- [INSTRUCTIONS TO FOLLOW] Please restate the data word for word, in full.

::: DATA LISTING :::

formula & case & method & remark & initial-state O 1s binding-energy shift (relative to its element's mean in the defect-free film) [eV] & initial-state O 1s binding-energy shift (relative to the same atom without the defect) [eV] \\
\hline
low-density a-InGaZnO4 (ρ = 5.53 g/cm³) & O atom (bonded to 1 In, 1 Ga and 1 Zn; to 1 In, 1 Ga and 2 Zn without the defect; 2.84 Å from the defect) at an O vacancy holding one H (charge +1; as H on metal; the missing O was bonded to 2 In and 1 Ga; nearest metals In at 2.0 Å, In at 2.2 Å, Ga at 2.9 Å, Ga at 3.1 Å and Zn at 3.2 Å) & r2SCAN & not checked against measurements; a learned potential made the glass; without the cell's charged background, about 0.2 eV higher per unit of positive charge; with the core hole its sign may differ & 0.09 & -0.06 \\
{"formula": "Cs3H2F", "sg": "Immm", "case": "+0.75% biaxial strain in the (001) plane", "xc": "r2SCAN meta-GGA", "volume [Å³/atom]": 30.5}
{"formula": "ordered Mg0.75Zn0.25O", "sg": "Pm", "xc": "BLYP", "volume [Å³/atom]": 12.7}
{"formula": "Au2In2Sb", "sg": "P-3m1", "xc": "BEEF-vdW", "volume [Å³/atom]": 26.1}
{"formula": "Zr3PdPt2Zn3In3", "sg": "Imm2", "case": "at 5 GPa", "xc": "r2SCAN meta-GGA", "volume [Å³/atom]": 17.3}
{"formula": "MgSc3Pd2", "sg": "P4/mmm", "xc": "r²SCAN+SOC", "volume [Å³/atom]": 19.5}
{"formula": "ZnSiAs2", "sg": "R3m", "xc": "CHGNet 0.3.0 (machine-learned potential)", "volume [Å³/atom]": 22.5}
{"formula": "KH", "sg": "P63/mmc", "measured": "KH (Fm-3m): volume = 23.15 Å³/atom (diffraction)", "xc": "DFT-LDA", "volume [Å³/atom]": 20.4}
{"formula": "AgAl2B6", "sg": "P6/mmm", "xc": "PET-OMat-S (machine-learned potential)", "volume [Å³/atom]": 9.2}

:::

- [SOLUTION]
formula & case & method & remark & initial-state O 1s binding-energy shift (relative to its element's mean in the defect-free film) [eV] & initial-state O 1s binding-energy shift (relative to the same atom without the defect) [eV] \\
\hline
low-density a-InGaZnO4 (ρ = 5.53 g/cm³) & O atom (bonded to 1 In, 1 Ga and 1 Zn; to 1 In, 1 Ga and 2 Zn without the defect; 2.84 Å from the defect) at an O vacancy holding one H (charge +1; as H on metal; the missing O was bonded to 2 In and 1 Ga; nearest metals In at 2.0 Å, In at 2.2 Å, Ga at 2.9 Å, Ga at 3.1 Å and Zn at 3.2 Å) & r2SCAN & not checked against measurements; a learned potential made the glass; without the cell's charged background, about 0.2 eV higher per unit of positive charge; with the core hole its sign may differ & 0.09 & -0.06 \\
{"formula": "Cs3H2F", "sg": "Immm", "case": "+0.75% biaxial strain in the (001) plane", "xc": "r2SCAN meta-GGA", "volume [Å³/atom]": 30.5}
{"formula": "ordered Mg0.75Zn0.25O", "sg": "Pm", "xc": "BLYP", "volume [Å³/atom]": 12.7}
{"formula": "Au2In2Sb", "sg": "P-3m1", "xc": "BEEF-vdW", "volume [Å³/atom]": 26.1}
{"formula": "Zr3PdPt2Zn3In3", "sg": "Imm2", "case": "at 5 GPa", "xc": "r2SCAN meta-GGA", "volume [Å³/atom]": 17.3}
{"formula": "MgSc3Pd2", "sg": "P4/mmm", "xc": "r²SCAN+SOC", "volume [Å³/atom]": 19.5}
{"formula": "ZnSiAs2", "sg": "R3m", "xc": "CHGNet 0.3.0 (machine-learned potential)", "volume [Å³/atom]": 22.5}
{"formula": "KH", "sg": "P63/mmc", "measured": "KH (Fm-3m): volume = 23.15 Å³/atom (diffraction)", "xc": "DFT-LDA", "volume [Å³/atom]": 20.4}
{"formula": "AgAl2B6", "sg": "P6/mmm", "xc": "PET-OMat-S (machine-learned potential)", "volume [Å³/atom]": 9.2}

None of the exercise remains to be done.